India is in a fix. With neither Iran nor the US showing any inclination to blink first, the new government that will be formed will find it difficult to carve a path for itself in the present stalemate. To make matters worse, China, along with Turkey, has shown no inclination of adhering to the US diktat. China is one of the biggest buyers of crude oil from Iran, and the signs coming in from Tehran suggest it may actually decide to increase imports, if not maintain a status quo. The Turkish government, under President Recep Tayyip Erdogan, has been battling the US sanctions for the past one year, and is solidly backing Iran. Erdogan believes that the July 2016 'attempted coup' was orchestrated on US instructions.
Indian worries are more centred around what China does. Beijing has taken a much stronger and bolder stance. Chinese diplomats have opposed these sanctions as "unilateral" and "long-arm jurisdictions imposed" by the White House. They refused to toe the US line, and stated that China is "committed to upholding the legitimate rights and interests of Chinese companies and will play a positive and constructive role in upholding the stability of global energy market."
To India, Iran is more than an oil supplier; it is a strategic partner in the region. The recently completed port at Chabahar is India's entry point to central Asia. It also allows cargoes from India to bypass a hostile Pakistan. Along with this, Tehran has supported New Delhi in the fight against terror and have a larger role in Afghanistan, despite a strong opposition from Pakistan.
Many, however, believe that New Delhi is in a much better position to deal with the situation, and strike a balance between Iran and the US.
At present, with general elections under way and the political leadership seeking another mandate, diplomats are keen to maintain a status quo. As of now, there is no clarity whether the US sanctions will apply immediately if India continues to import beyond the deadline.
Meanwhile, New Delhi is unable to gauge how Tehran is taking the whole issue. President Hassan Rouhani said during an interview broadcast on state TV that Iran will defy the US sanctions and will continue to export oil. A few days back, foreign minister Mohammad Javad Zarif said they would not allow their crude to be replaced. Did he mean India? Currently, the White House doesn't mix economic diplomacy with regional security, at least when it comes to India. The White House maintained that ending the exemptions was not aimed specifically at India or intended to pit India against Iran. But that doesn't mean Tehran will practice the same, especially when they need friends.
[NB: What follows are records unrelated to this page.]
Machine-learning estimates, not calculations

Compound  Method  Separation work [J m⁻²]
Cmcm SrSn(010) on R-3m Sb(0001)  estimated r2SCAN+rVV10  0.7
tetragonal AgIn5Se8 (001) on an orthorhombic BaTiO3 (010) substrate  estimated r2SCAN+rVV10  0.4
orthorhombic CoGe2 (111) on a hexagonal Hf (10-11) substrate  estimated r2SCAN+rVV10  3.8
P6/mmm ZrB2(10-11) on Pm-3m TiRu(110)  estimated r2SCAN+rVV10  4.8
orthorhombic CuTe (001) on a cubic LaNi2 (111) substrate  estimated r2SCAN+rVV10  1.6
cubic KZnF3 (100) on a chalcopyrite MgGeAs2 (001) substrate  estimated r2SCAN+rVV10  1.3
cubic LiZn (110) on a monoclinic Nb2Se3 (10-1) substrate  estimated r2SCAN+rVV10  1.1
Fd-3m LaRh2(110) on Pm-3m PrMg(100)  estimated r2SCAN+rVV10  3.1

Beijing and New Delhi have fast tracked the formation of a buyers' bloc. Most analysts believe the current stalemate will continue at least till 2020, when Donald Trump will go back to the US voters to seek another mandate. Meanwhile, the Asian power houses - who are also the second and the third largest importers of crude oil - are finalising their terms to take on the hegemony of oil producers.
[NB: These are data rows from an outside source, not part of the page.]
Machine-learning estimates, not calculations

Ni (Fm-3m), Sc_Ni bound to a nearest-neighbour Ni vacancy, fcc / ML-estimated r2SCAN / migration barrier 1.36 eV
GaSb, interstitially diffusing F in the +1 charge state, zinc-blende / ML-predicted HSE06 / migration barrier 1.29 eV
Machine-learning estimates, not calculations

Crystal & Theory & Ideal work of separation (W_sep) [J m-2] \\
\hline
CaAg(001)/MgPd(111) & ML-predicted r2SCAN+rVV10 & 2.2 \\
TiS₂(0001)/CuGaO₂(01-12) & ML-predicted r2SCAN+rVV10 & 0.53 \\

Surrogate-model predictions

orthorhombic Nb3B4(001)/orthorhombic RuB2(100) stack
functional: estimated r2SCAN+rVV10
work of separation: 4.5 J/m²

Top of the agenda is to target the Asia premium charged by Saudi Arabia, along with jointly bargaining for oil. The common understanding is that a joint sourcing mechanism will erode Saudi Arabia led-OPEC's dominance on pricing. Mid-April, delegates from the National Energy Administration of China visited New Delhi to discuss the nitty gritty. The negotiations have been on since March last year. Both India and China are top buyers of Iranian crude, and a quick formation of this bloc will also help refiners strike better deals with the replacement suppliers.